Dear Colleagues,Readers may be interested in the following publication, and the introduction to it given below.
It becomes increasingly clear that severe arsenic pollution of ground water in most alluvial aquifers worldwide is driven by the microbially-mediated metabolism of organic matter, with FeOOH acting as the source of oxygen: the oxyhydroxide is reduced during the process and its sorbed arsenic is released to ground water. Despite the widespread acceptance of this mechanism, much about it remains obscure.
In the paper available on-line from the journal 'Applied Geochemistry', the London Arsenic Group reveal more details of the process, and show why arsenic pollutes much of the shallow aquifer in West Bengal: the pollution appears to be related spacially to the distribution of organic matter in the aquifer.
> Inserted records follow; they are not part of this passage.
DFT results

(11-20) trigonal CGeSi surface (space group P3m1), film 5.0 angstroms in thickness by GGA-PBEsol → E<sub>vac</sub> − E<sub>F</sub> 4.90 eV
## orthorhombic Y₂Pt₂In (Immm, orthorhombic)
PBEsol results
ΔE_f: -1.03 eV atom⁻¹

## monoclinic ordered Ge₀.₆₂₅Si₀.₃₇₅ (Cm, monoclinic)
LDA results
ΔE_f: 0.02 eV atom⁻¹

## monoclinic Ti₃VMo₂Ru₂N₄ (C2, monoclinic)
LDA results
remark: doubtful: it includes the strain energy of another functional's geometry
ΔE_f: -0.93 eV atom⁻¹

## orthorhombic Na₂InI₃ (Immm, orthorhombic)
WC results
ΔE_f: -1.12 eV atom⁻¹

## HfSnS4 (Pnc2)
r²SCAN results
ΔE_f: -1.02 eV atom⁻¹

## trigonal NbMoAs₂ (P3m1, trigonal)
LDA results
ΔE_f: -0.49 eV atom⁻¹

## tetragonal AgCuHgSiS₄ (I4̄, tetragonal)
PBEsol results
ΔE_f: -0.40 eV atom⁻¹

## hexagonal CaCuAs (P6₃/mmc, hexagonal)
RPA@r²SCAN results
ΔE_f: -0.91 eV atom⁻¹

## trigonal ordered In₀.₅Al₂.₅N₂P (P3m1, trigonal)
MS1 results
remark: doubtful: it includes the strain energy of another functional's geometry
ΔE_f: -0.79 eV atom⁻¹

## NaRbTe (F-43m)
WC results
ΔE_f: -0.96 eV atom⁻¹

## tetragonal SrTaPt (P4/nmm, tetragonal)
MS0 results
ΔE_f: -0.42 eV atom⁻¹

## Hf2NbN (Cmmm)
OFR2 results
ΔE_f: -0.90 eV atom⁻¹

## hexagonal Zr₆GaSi (P6̄m2, hexagonal)
r²SCAN results
ΔE_f: -0.36 eV atom⁻¹

## orthorhombic BeSiP₂ (Pna2₁, orthorhombic)
SevenNet-0 (machine-learned potential) results
ΔE_f: -0.40 eV atom⁻¹

## tetragonal BaZrN₂ (P4/nmm, tetragonal)
HSE06 results
remark: doubtful: it includes the strain energy of another functional's geometry
ΔE_f: -1.43 eV atom⁻¹

## cubic CrFeCoSn (F4̄3m, cubic)
RPA@PBEsol results
remark: doubtful: it includes the strain energy of another functional's geometry
ΔE_f: 0.10 eV atom⁻¹

## AlO (I4/mmm)
HSE06 results
remark: doubtful: it includes the strain energy of another functional's geometry
ΔE_f: -2.47 eV atom⁻¹

## tetragonal BaAl₃Si (I4mm, tetragonal)
HSE06 results
remark: doubtful: it includes the strain energy of another functional's geometry
ΔE_f: -0.28 eV atom⁻¹

## cubic CeAu₂Al (Fm3̄m, cubic)
PBEsol results
ΔE_f: -0.58 eV atom⁻¹

## monoclinic Ga₃BAsSb₂P (Pm, monoclinic)
r²SCAN+SOC results
ΔE_f: -0.10 eV atom⁻¹

## monoclinic ZrTaSi₂ (P2₁/m, monoclinic)
HSE06 results
ΔE_f: -0.74 eV atom⁻¹

## orthorhombic ZnAlPO (Pca2₁, orthorhombic)
PBEsol+D3 results
remark: doubtful: it includes the strain energy of another functional's geometry
ΔE_f: -1.08 eV atom⁻¹

## trigonal Na₃F₂Cl (P3̄m1, trigonal)
r²SCAN results
ΔE_f: -2.62 eV atom⁻¹

## orthorhombic NaInSeTe (I2₁2₁2₁, orthorhombic)
r²SCAN results
ΔE_f: -0.87 eV atom⁻¹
Task: estimate the DFT (r2SCAN) result for CdZn2(PO4)2 in #2.
Answer: effective mass mn* for electrons 17° away from the a axis 0.39 m_e, effective electron mass at 14° to the b* axis 0.45 m_e and effective electron mass at 14° to the c direction 0.52 m_e

Q: What does r2SCAN+rVV10 shifted to the HSE06 gap give for In2Te3 (indium(III) telluride) in #12?
A: The real part of the refractive index for E ∥ a at 589 nm is 3.49, the b-axis refractive index at 589 nm is 3.81 and the refractive index at 589 nm normal to the ab plane is 4.35.

Task: estimate the DFT (r2SCAN) result for LaSc2Ni9 in #194.
Answer: La magnetic moment -0.04 μ_B and Sc magnetic moment -0.07 μ_B

Q: What does DFT (r2SCAN) give for BaZn3F9 in #191?
A: The imaginary part of the dielectric constant due to interband transitions at 3 eV is 0.28 and the imaginary part of the dielectric constant due to interband transitions at 5 eV is 0.03.

Task: estimate the DFT (r2SCAN) result for Sc2FeGa8 in #123.
Answer: single-crystal elastic constant C11 173 GPa, single-crystal elastic constant C12 31.7 GPa, single-crystal elastic constant C13 56.0 GPa, single-crystal elastic constant C33 168 GPa, single-crystal elastic constant C44 51.1 GPa and single-crystal elastic constant C66 46.3 GPa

The authors also argue that tectonics influence arsenic pollution, and that peaky vertical profiles of arsenic pollution in ground water, seen widely across the Bengal Basin, show that abstraction of water, for domestic use and irrigation, is purging the shallow aquifer of arsenic pollution.
J.M. McArthur, D.M. Banerjee, K.A. Hudson-Edwards, R. Mishra, R. Purohit, P. Ravenscroft, A. Cronin, R.J. Howarth, A. Chatterjee, T. Talukder, D. Lowry, S. Houghton, and D.K. Chadha. Natural organic matter in sedimentary basins and its relation to arsenic in anoxic ground water: the example of West Bengal and its worldwide implications. Applied Geochemistry, 19(8), 1255-1293 (2004).